On Wed, Jul 10, 2013 at 3:46 PM, Sylvain Munaut <246tnt(a)gmail.com> wrote:
Ideally the code should just end up in libosmocore,
(being compiled if
supported), and
just "work" with any code that previously worked, possibly fallbacking
to the reference
impl at runtime if something weird is not supported.
The optimized portions, PMU and BMU, can stand independently, and my
preferred approach would be to integrate those pieces with the
existing trellis parts intact. That assumes that the accumulated path
metrics, branch metrics, and path decisions are each represented by
contiguously allocated 16-bit values. The downside of such an approach
is that it would probably take far more time to integrate than the
time to actually create the optimizations.
The treillis scan is very similar in all cases. The
only thing to
support is the puncturing during the scan (I wanted to avoid having
the de-puncture first).
What is the benefit of this? I explicitly separated puncturing because
puncturing is inherently not part of the Viterbi algorithm.
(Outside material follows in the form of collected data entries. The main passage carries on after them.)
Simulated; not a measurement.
{"material": "amorphous Si₇₂C₂₈ at 2.301 g/cm³", "nominal_atomic_percent": {"C": 28.0, "Si": 72.0}, "how_its_cells_were_made": "Learned potentials (NEPs) cooled 6 melts of about 100 atoms (starting temperature 2900 to 3200 K) at 6.5 to 27 K/ps, at the stated density. Of several coolings of each, the amorphous one of lowest energy was annealed by the learned potential PET-MAD. The amorphous ones were 5 from the NEP fitted to PBEsol. VASP, in r²SCAN+rVV10 without spin, then relaxed each glass's atoms at 0 K. Springs hindered gas molecules from forming while it was hot. The density is an input. So fast a quench leaves far more dangling bonds than a real film has, and the composition may really crystallise or unmix.", "remarks": ["Some of these results are doubtful; see the notes after them."], "cell": "Number 3 of 5. One cell's values scatter about the glass's.", "atoms_in_the_cell": {"C": 28, "Si": 72}, "structure": {"method": "A learned potential's quench, last relaxed in r²SCAN+rVV10 by our DFT code.", "cubic_cell_side_angstrom": 11.939, "positions_angstrom": {"C": [[11.34, 9.23, 0.79], [4.72, 7.05, 1.65], [0.2, 7.99, 6.36], [11.38, 8.8, 3.87], [5.07, 7.47, 10.51], [6.74, 9.07, 0.49], [6.27, 4.65, 9.7], [6.55, 9.86, 9.2], [7.0, 5.53, 3.15], [8.96, 7.21, 5.19], [9.19, 7.49, 2.19], [5.1, 1.97, 10.4], [11.24, 5.58, 3.96], [5.16, 4.19, 0.77], [2.34, 8.24, 11.77], [6.43, 0.2, 0.94], [4.18, 10.7, 11.08], [7.45, 6.12, 0.1], [7.08, 2.68, 2.7], [7.72, 0.7, 9.54], [6.55, 8.6, 3.58], [9.69, 4.33, 1.66], [7.89, 7.11, 9.07], [2.11, 6.74, 4.07], [11.93, 6.19, 0.87], [8.8, 10.54, 2.45], [7.84, 2.96, 11.71], [4.17, 10.06, 2.04]], "Si": [[7.72, 1.73, 4.23], [11.65, 11.68, 10.14], [8.77, 4.71, 0.07], [2.09, 2.28, 8.45], [10.51, 5.96, 2.18], [10.79, 6.1, 11.22], [3.94, 6.72, 3.42], [7.89, 8.75, 8.38], [6.15, 1.3, 8.91], [4.87, 0.52, 11.72], [3.58, 1.42, 1.89], [7.64, 10.69, 0.74], [1.42, 0.01, 8.45], [8.75, 5.55, 6.14], [10.89, 7.21, 4.87], [8.57, 2.21, 10.14], [1.13, 4.65, 1.3], [3.36, 4.59, 0.06], [11.34, 5.7, 8.99], [11.27, 9.64, 5.64], [5.02, 10.33, 8.0], [4.22, 8.33, 6.86], [3.18, 10.53, 9.41], [1.65, 0.73, 3.63], [5.65, 9.25, 10.8], [5.1, 0.47, 6.77], [4.02, 7.08, 8.95], [11.9, 3.34, 8.43], [6.69, 6.4, 10.3], [7.94, 10.96, 10.01], [10.92, 2.11, 10.41], [8.84, 8.99, 5.97], [8.22, 7.77, 0.54], [10.12, 4.2, 4.8], [6.24, 11.9, 4.62], [10.18, 8.45, 11.35], [0.03, 7.95, 8.33], [9.05, 5.81, 8.42], [2.11, 8.37, 9.75], [1.15, 5.09, 3.71], [7.89, 7.18, 3.56], [1.27, 8.41, 3.28], [6.09, 3.44, 11.19], [3.8, 6.98, 11.91], [11.26, 3.02, 0.98], [5.55, 8.73, 1.91], [0.8, 7.91, 0.94], [0.4, 10.9, 0.45], [7.65, 10.08, 4.05], [5.23, 3.16, 2.4], [7.34, 3.54, 6.31], [3.58, 3.14, 10.0], [5.05, 4.06, 6.32], [5.3, 4.92, 4.05], [4.67, 4.78, 8.65], [6.11, 5.74, 1.39], [4.94, 8.47, 4.62], [0.44, 0.0, 6.01], [7.75, 3.87, 8.71], [7.67, 1.68, 1.25], [1.98, 7.77, 5.69], [2.98, 10.03, 0.46], [1.62, 2.84, 4.87], [3.17, 10.02, 3.68], [10.2, 9.12, 2.37], [5.15, 11.75, 2.4], [3.43, 2.32, 6.44], [9.35, 0.46, 2.59], [10.25, 9.7, 9.39], [8.33, 4.08, 3.0], [11.68, 0.78, 2.03], [11.52, 2.5, 6.1]]}}, "density": {"method": "It's an input.", "g_per_cm3": 2.3}, "pressure": {"method": "The static pressure at that density, in r²SCAN+rVV10 by our DFT code.", "known_error": "It was within 1.5 GPa of VASP's in 19 films. It depends on the quench, and isn't a prediction of a deposited film's stress.", "gpa": -9.4}, "thermal_conductivity": {"method": "Calculated by the harmonic theory of Allen and Feldman, in r²SCAN+rVV10 without spin, by our plane-wave PAW DFT code. That relaxed the cell's atoms again at its volume, to 0.003 eV/Å, and found its force constants by perturbation theory, at 500 eV and the k-point (¼, ¼, ¼). They were interpolated to 4×4×4 wavevectors, with the long-ranged forces of the Born charges. A mode's diffusivity sums its couplings to the others by the heat flux, and we gave that sum's delta function a Gaussian's standard deviation of 1.2 meV, which is four spacings of the lower half of the modes. The modes have Bose–Einstein statistics, and the structure is frozen at every temperature. Anharmonicity, the long free paths of sound waves, any electrons' heat and a film's interfaces are left out.", "known_error": "It failed its check, and can read far too low. For 17 films of silicon nitride, silicon and carbon at room temperature, it gave a median 0.7 of the measured value, and 0.4 to 1.0 for eight in ten. It told them apart no better than one constant does. Hydrogenated silicon came out at a third of the measured value, and a bulk diamond-like carbon at under a tenth. Three carbon films read 0.8 to 1.5 at room temperature, and 0.4 to 0.9 at 100 K.", "cautions": ["Some of these results are doubtful; see the notes after them."], "at_300_k_w_per_m_k": 0.776, "along_x_y_and_z_at_300_k_w_per_m_k": [0.722, 0.852, 0.754], "by_temperature_w_per_m_k": {"100 K": 0.408, "150 K": 0.575, "200 K": 0.675, "250 K": 0.737, "300 K": 0.776, "400 K": 0.822, "500 K": 0.845, "600 K": 0.859}, "notes_on_the_results": {"cautions": ["In this cell, halving or doubling the Gaussian changes the value at 100 K by 17%."]}}, "dielectric_response": {"method": "Perturbation theory in r²SCAN+rVV10 by our DFT code, on a shifted 2×2×2 mesh, with the ions' part from the harmonic modes at Γ. One soft mode can dominate that part in a cell.", "known_error": "These weren't checked against measurements, and defect levels in a quenched cell's gap can inflate them. In 16 cells the electronic constant was a median 7% above that of a method in VASP, and the static one 11%.", "electronic_dielectric_constant": 14.4, "static_dielectric_constant": 18.2, "mean_born_charges_e": {"C": -3.13, "Si": 1.22}}, "notes_on_the_results": {"remarks": ["1 of the 6 melts ended with crystallites or stacked layers, and is left out.", "The cells that count have small voids, as 2% of their volume lies over 2.5 Å from any atom."]}, "run_times": ["r²SCAN+rVV10 relaxation, perturbation theory with a field and Allen–Feldman sums in our DFT code (100 atoms): 713 s on 16 vCPUs (AMD EPYC)."]}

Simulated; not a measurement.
{"film": "amorphous In–Ga–Zn oxide (In:Ga:Zn = 2:1:1)", "defect": "one added H", "method": "Plane-wave PAW DFT in VASP 6.6.1, with the potentials In_d, Ga_d_GW, Zn, O and H, at 450 eV, in a periodic amorphous cell of about 72 metal atoms, made self-consistent at the one k-point (¼, ¼, ¼). Each run begins with a rough one in PBEsol, which in a charged cell gives a BRMIX warning, as it starts from neutral atoms. Every run is a single point at a structure that r²SCAN relaxed in our DFT code, in a cell that a learned potential had quenched. A defect's structure is a minimum from a search about one site. It needn't be the lowest there, nor its charge the stable one. The cell has one defect for about 100 O, and a uniform background cancels any charge. Its O are matched to the perfect film's by the least movement, which also names any vacant site, and a distance from the defect is from the nearest of that site and its H. r²SCAN and LAK are meta-GGAs, and HSE06 is a screened hybrid. A quadrupole coupling, as NMR sees it, is C_Q = eQV_zz/h, where V_zz is the largest principal value in size of the electric field gradient at the nucleus, with the atoms at rest and no spin. η is that tensor's asymmetry, from 0 to 1, and near 1 the sign of C_Q means little. Q is 2.85783 for ²H, −25.58 for ¹⁷O, 772 for ¹¹⁵In, 107 for ⁷¹Ga and 122 for ⁶⁷Zn, in mb (Pyykkö, Mol. Phys. 116, 1328, 2018), the last good to 8%. The cores are frozen, so their polarisation is left out. The atoms described are any H, any hydroxyl's O, the nearest metal to any H on metal and, where electrons are trapped, the nearby metal or pair of metals whose spheres gain most s electrons in r²SCAN. Beside an H, those must also match the metals that hold the electrons in our DFT code. In a few per cent of traps, the second metal so chosen holds little of them. If that leaves no O or no metal, the most changed one is added, which is that within 4 Å whose 1s level the defect moves most, up or down. In, Ga and Zn count as bonded to O within 2.65, 2.35 and 2.5 Å, and to H within 2.45, 2.2 and 2.25, and H to O within 1.3.", "film's_making": "The film is modelled by 8 cubic, periodic and stoichiometric cells of 171 atoms, with no surface and no hydrogen of their own. A learned potential cooled each from a melt, at 10 K/ps from 1,900 to 700 K, at no pressure. r²SCAN relaxed the cells to zero pressure, though a cube keeps a shear stress of about 1 GPa, and aged them: it put a vacancy (neutral, and +2) or a proton at each O, or a hydride beside each metal atom, relaxed, undid that and relaxed again, and kept any form that was over 0.04 eV lower with no O–O or metal–metal bond. A wider search can still find lower ones. A sputtered or ALD film isn't made so, and its structure may differ.", "known_errors": "Against PySCF's r²SCAN with all electrons in 11 small molecules, the gradients at In, Ga and Zn were on average 10 to 12% too small with the usual potentials, and 2 to 4% with semicore ones, which free the next s and p shells. With either they were about 4% too small at O, and 3% too large at H. In four cells of amorphous InGaZnO₄, semicore potentials raised In's by 10%, Ga's by 9% and Zn's by 4%. No value here is corrected for that. In five defects' cells with the usual potentials, a cutoff of 600 eV or four k-points moved an element's in r²SCAN by under 1% on average. No larger cell was tried, and no second code has repeated a film.", "lab_check": "Against seven measured couplings of Zn, Ga and O in crystalline oxides and hydroxides, r²SCAN's median miss was 20%, which misses our bar of 15%, LAK's 20% and HSE06's 18%. r²SCAN's were 20 to 26% too small at three Ga, 43% at the one Zn, and up to 17% too large at three O. With semicore potentials, which we tried afterwards, its median miss was 18%. We found none at In or H, or in a film.", "series": "Quadrupole couplings: added H atoms in amorphous In–Ga–Zn oxide (In:Ga:Zn = 2:1:1)", "cell": {"name": "cell 3, site 146", "atoms_with_no_defect": "In36 Ga18 Zn18 O99", "side_Å": 13.0, "film's_density_g/cm³": 6.1}, "charge": "−1", "hydrogen_is": "H on metal", "atoms_within_4_Å_of_the_defect_or_described_below,_by_their_numbers_in_this_cell,_xyz_in_Å": "H 171: 0.00 0.00 0.00; Zn 70: 0.31 -1.05 -1.19; Zn 64: -0.17 1.64 -0.50; O 141: -1.30 1.86 1.16; In 1: -0.85 0.29 2.47; O 128: -2.42 -0.49 1.21; Ga 46: -2.71 0.91 -0.03; O 122: 1.85 -2.10 -0.63; O 146: -1.85 1.69 -1.53; O 90: 1.26 -0.23 -2.71; O 135: 1.38 2.59 -0.91; O 120: -0.93 -2.58 -1.40; Zn 56: -2.48 -2.02 -0.15; Zn 71: 2.43 1.19 -1.98; O 73: 1.30 2.58 1.83; O 77: 1.04 0.02 3.31; O 102: -3.28 -0.58 -1.36; O 142: 3.57 0.41 -0.62; Ga 51: 3.55 -1.42 -0.74; Ga 48: 2.13 1.46 2.98", "about_this_form": ["This form came from a search for H on metal, which usually isn't the lowest at this charge: in r²SCAN a hydroxyl beside a metal–metal bond is often lower.", "The film doesn't go back once this defect is undone, so its changes include a lasting rearrangement."], "nuclei": [{"nucleus": "²H of atom 171", "is": "an H on metal", "neighbours_(and_how_many_O_each_metal_has)": "Zn at 1.61 Å (3 O), Zn at 1.73 Å (3 O); nearest O at 2.55 and 2.75 Å", "C_Q_MHz": {"r²SCAN": 0.058, "LAK": 0.06, "HSE06": 0.059}, "η": {"r²SCAN": 0.66, "LAK": 0.64, "HSE06": 0.68}}, {"nucleus": "¹⁷O of atom 122", "is": "the most changed O within 4 Å", "neighbours_(and_how_many_O_each_metal_has)": "Ga at 1.84 Å (4 O), Zn at 1.94 Å (3 O), In at 2.10 Å (6 O)", "from_the_defect_Å": 2.87, "in_the_perfect_film": "Ga at 1.87 Å (4 O), Zn at 1.96 Å (4 O), In at 2.16 Å (6 O), In at 2.43 Å (5 O)", "moved_from_there_Å": 0.36, "in_the_perfect_film_in_r²SCAN": {"C_Q_MHz": -2.72, "η": 0.27}, "C_Q_MHz": {"r²SCAN": 4.26, "LAK": 3.93, "HSE06": 4.44}, "η": {"r²SCAN": 0.94, "LAK": 0.98, "HSE06": 0.95}}, {"nucleus": "⁶⁷Zn of atom 70", "is": "the nearest metal to an H on metal", "neighbours": "O at 1.94, 1.98 and 1.98 Å; H at 1.61 Å; nearest metal Zn at 2.82 Å", "from_the_defect_Å": 1.61, "in_the_perfect_film": "O at 1.94, 1.96, 1.98 and 2.05 Å; nearest metal Zn at 2.78 Å", "moved_from_there_Å": 0.29, "in_the_perfect_film_in_r²SCAN": {"C_Q_MHz": 22.1, "η": 0.5}, "C_Q_MHz": {"r²SCAN": 8.9, "LAK": 9.1, "HSE06": 9.5}, "η": {"r²SCAN": 0.79, "LAK": 0.77, "HSE06": 0.81}}], "other_atoms_within_4_Å": {"columns": "the atom (and its neighbours), its distance from the defect in Å, C_Q in MHz in the perfect film in r²SCAN, the same here in r²SCAN, LAK and HSE06, and η here in r²SCAN", "rows": ["Zn 64 (3 O and 1 H, was 4 O) 1.73 -26.0 -26.7 -26.9 -27.6 0.55", "O 141 (In2GaZn, was In3Ga) 2.55 -2.54 1.64 -1.55 1.87 0.96", "In 1 (5 O) 2.63 170 336 331 354 0.46", "O 128 (InGaZn2) 2.75 3.04 -1.87 1.79 -1.97 0.94", "Ga 46 (5 O) 2.85 -18.6 23.4 23.6 24.2 0.20", "O 146 (InGaZn) 2.93 -3.48 -2.22 -2.10 -2.39 0.83", "O 90 (In2Zn2, was InZn3) 3.00 -1.81 -1.88 -1.84 -1.93 0.94", "O 135 (InGaZn2) 3.07 -3.04 2.67 2.54 2.72 0.80", "O 120 (InGaZn2) 3.08 3.85 -3.71 -3.52 -3.83 0.90", "Zn 56 (4 O, was 5 O) 3.20 -23.7 27.8 28.4 28.2 0.79", "Zn 71 (4 O) 3.36 20.5 16.3 16.8 16.8 0.22", "O 73 (InGa2) 3.42 5.53 5.05 4.77 5.19 0.53", "O 77 (In2Ga) 3.47 5.76 5.64 5.18 5.92 0.28", "O 102 (InGa2Zn) 3.59 3.43 -3.14 -3.02 -3.25 0.59", "O 142 (GaZn2) 3.65 4.89 4.73 4.32 4.93 0.29", "Ga 51 (4 O) 3.90 12.3 -8.6 -8.6 -9.0 0.69", "Ga 48 (4 O) 3.94 21.5 21.1 21.1 21.9 0.68"]}, "run_times": ["r²SCAN ground state, with core levels and field gradients, in VASP, 2 runs (171 to 172 atoms): 521 to 623 s each on 16 vCPUs (AMD EPYC, Intel Xeon).", "LAK ground state, with core levels and field gradients, in VASP (172 atoms): 1,456 s on 16 vCPUs (Intel Xeon).", "HSE06 ground state, with core levels and field gradients, in VASP (172 atoms): 3,828 s on 16 vCPUs (AMD EPYC)."]}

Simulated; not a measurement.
{"formula": "Mg8Ir2Zn", "space_group": "C2/m", "property": "optical response and colour of a metal", "method": {"name": "r²SCAN", "program": "dft", "known_error": "In our tests on 21 metals, its reflectance near 633 nm missed the measured one by 4 percentage points in the median, but by 19 to 28 in copper, TiN and AuAl₂, and in an earlier test by 38 in VN."}, "notes": ["The spectrum is that of independent particles, without local fields or spin–orbit coupling. The free electrons' damping isn't calculated, but taken as 0.1 eV. The transitions between bands are smeared by 0.1 eV, and their lifetimes, which would smooth peaks and dips, are left out.", "A reflectance is a flat surface's at normal incidence, and the colour is that of its mirror reflection in daylight. They and ε are means over polarisations. The film is free-standing and has that mean ε, and the sunlight is AM1.5G. The sphere is far smaller than the wavelength, and a value for a range is a mean over photon energy.", "The lowest plasmon is taken as the first energy at which ε₁ rises through zero with an ε₂ under 2, or under 5 if that zero is sharp. The strongest peak of energy loss can lie far higher. Over 8 eV ε₁ often grazes zero, so the plasmon can be many eV wide, and another zero could have counted. Its energy hasn't been tested against measurement."], "structure": {"cell": {"a": 14.461, "b": 4.439, "c": 6.748, "beta": 112.88}, "sites": [["Mg", "4i", 0.1208, 0, 0.4512], ["Mg", "4i", 0.1761, 0, 0.9166], ["Mg", "4i", 0.3321, 0, 0.7653], ["Mg", "4i", 0.4663, 0, 0.2676], ["Ir", "4i", 0.2956, 0, 0.3389], ["Zn", "2a", 0, 0, 0]], "relaxed_in": "r²SCAN", "starting_structure": "a calculated one from the Alexandria database"}, "values": {"unscreened_plasma_energy_of_free_electrons_eV": 4.34, "least_unscreened_plasma_energy_over_polarisations_eV": 3.51, "polarisation_of_plasmon_and_onset": "in the direction in which the crystal conducts best", "lowest_plasmon_eV": 13.09, "interband_onset_eV": null, "reflectance_percent": {"450 nm": 63, "550 nm": 66, "633 nm": 64, "650 nm": 64}, "permittivity_at_633_nm": {"ε1": -8.2, "ε2": 25}, "interband_ε2": {"0.5 eV": 68, "0.75 eV": 57, "1 eV": 39, "1.25 eV": 34, "1.5 eV": 29, "2 eV": 24, "3 eV": 11, "5 eV": 4.3}, "plasmonic_quality_−ε1/ε2_at_633_nm": 0.32, "colour_CIELAB": {"L*": 84, "a*": -1, "b*": 2, "C*": 2}, "sunlight_absorbed_by_an_opaque_piece_percent": 34, "daylight_through_a_10_nm_film_percent": 20, "width_of_hyperbolic_range_eV": 0.0, "absorption_of_a_small_sphere_in_water_um2_per_um3": {"400 to 700 nm": 15, "700 to 1350 nm": 4.3}, "mean_interband_ε2_from_800_to_2500_nm": 44}, "ground_state": {"method": "r²SCAN", "program": "dft", "energy_above_hull_meV_per_atom": 55, "magnetic_order": "none"}, "notes_on_the_results": {"notes": ["The free electrons' plasma energy is 4.34 eV (4.9 along b, 4.4 nearly perpendicular to the ab plane and 3.5 at 9° from a). The plasmon is given for light polarised in the direction in which the crystal conducts best. With the transitions between bands, the lowest plasmon lies at 13.09 eV, where that polarisation's ε₁ rises through zero and ε₂, with the free electrons' part, is 0.67.", "For light polarised in the direction in which the crystal conducts best, the ε₂ of the transitions between bands is already over 1 at 0.3 eV, the lowest energy that is looked at, so no onset is given. A clear window, in which it stays under 1 just above the plasmon, is looked for only where the plasmon lies under 5 eV.", "At 633 nm, depending on the polarisation, the reflectance runs from 63 to 65%, a contrast of 2 points.", "The absorption of a small sphere of it in water has no strong, clear peak between 0.5 and 5 eV, but rises to 125 μm² per μm³ by 5 eV. The sphere's plasmon needs ε₁ near −3.5 and a small ε₂.", "From 1.01 eV to 1.58 eV, ε₁ is negative for one polarisation and positive for another. But to count as hyperbolic it has to be larger in size than ε₂ in both, and no such range is 0.05 eV wide. Within that stretch it comes nearest at 1.12 eV, where ε is −25 + 43i at 44° from c and 4.0 + 37i at 21° from a."]}, "run_times": {"this_property": ["r²SCAN single point with independent-particle optics (11 atoms, 320 k-points, 80-point k-mesh for the optics, 133 bands, k·p interpolation between the k-points): 35 s on 16 vCPUs (AMD EPYC)."]}}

Admittedly, though, I'm probably biased because for LTE I can remove
the puncturing unit entirely and directly replace it with a
rate-matching unit.
The SSE optimization operates vertically through the trellis, so
in-scan puncturing can be accommodated.
It also currently supports progressive decoding (i.e.
you can start
decoding a message before you have all of it if you want, you just
feed it chunk by chunk and it can resume where it left off).
If not enough bits exist to decode a message, why attempt to partially
decode it instead of waiting for the other bits? I could add support
for this; it's just not a use case that I ever encountered.
Most of the changes between variations come from the
way the
termination is handled but since that's always only a few symbols,
that could be left alone unoptimized (assuming the internal state is
compatible enough).
Right. I don't think termination cases (or tail cases in general) are
worth handling with any optimized code.
Thomas